Beginning with the very first line, please reproduce the entries exactly through the line containing "According to HSE, O6".
Available data Start Marker
Computed values

According to r2SCAN+U, F3 Fe1 He1 (Pm-3m, #221) has a mean atomic volume of 11.5 Å3/atom.

According to r2SCAN+U, Zn3Fe3O8 (C2/m) has a mean atomic volume of 10.7 Å3/atom.

According to r2SCAN+U+rVV10, F5 Fe1 Zn1 (C2/c, #15) has a mean atomic volume of 12.2 Å3/atom.

According to HSE, O6 Pd1 Ra2 Te1 (Fm-3m, #225) has a mean atomic volume of 14.7 Å3/atom.

At the r2SCAN+U level, Fe3Si2O8 (C2/m) shows a mean atomic volume of 10.1 Å3/atom.

At the GGA-PBE level, NiAs-type nickel(II) telluride shows a mean atomic volume of 18.6 Å3/atom. When it is measured, the volume is 18.45 Å³/atom (diffraction).

According to r²SCAN, LaCu4Fe3O12 (Im-3) has a mean atomic volume of 10.0 Å3/atom.

According to GGA-PBE, V3Cr (Fm-3m) has a mean atomic volume of 12.9 Å3/atom.

At the GGA-PBE level, Ca1 Mg1 O8 Sc4 (F-43m, #216) shows a mean atomic volume of 12.9 Å3/atom.

At the r2SCAN+rVV10 level, Bi2 Eu3 S6 (C2/m, #12) shows a mean atomic volume of 27.3 Å3/atom.

At the GGA-PBE level, hexagonal lanthanum orthophosphate shows a mean atomic volume of 16.6 Å3/atom. In the lab, LaPO4 (P21/c) shows a volume of 12.79 Å³/atom (diffraction).

At the GGA-PBE level, HgCr₂O₄ (mercury chromite) (Fd-3m, #227) shows a mean atomic volume of 12.0 Å3/atom. In experiments on HgCr2O4 (Fd-3m), the volume is 11.53 Å³/atom (293 K, diffraction).

According to r²SCAN, Co2 Fe1 Pt1 (P4/mmm, #123) has a mean atomic volume of 12.4 Å3/atom.

According to GGA-PBE, Al2 Be1 C2 (P6₃mc, #186) has a mean atomic volume of 10.2 Å3/atom.

At the GGA-PBE level, ilmenite ferrous titanate (R-3, #148) shows a mean atomic volume of 10.5 Å3/atom. Experiment gives it a volume of 10.53 Å³/atom (diffraction).

According to r²SCAN, P1 Pt4 Rb1 (P4/mmm, #123) has a mean atomic volume of 21.5 Å3/atom.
Available data End Marker
Written reply:
Computed values

According to r2SCAN+U, F3 Fe1 He1 (Pm-3m, #221) has a mean atomic volume of 11.5 Å3/atom.

According to r2SCAN+U, Zn3Fe3O8 (C2/m) has a mean atomic volume of 10.7 Å3/atom.

According to r2SCAN+U+rVV10, F5 Fe1 Zn1 (C2/c, #15) has a mean atomic volume of 12.2 Å3/atom.

According to HSE, O6 Pd1 Ra2 Te1 (Fm-3m, #225) has a mean atomic volume of 14.7 Å3/atom.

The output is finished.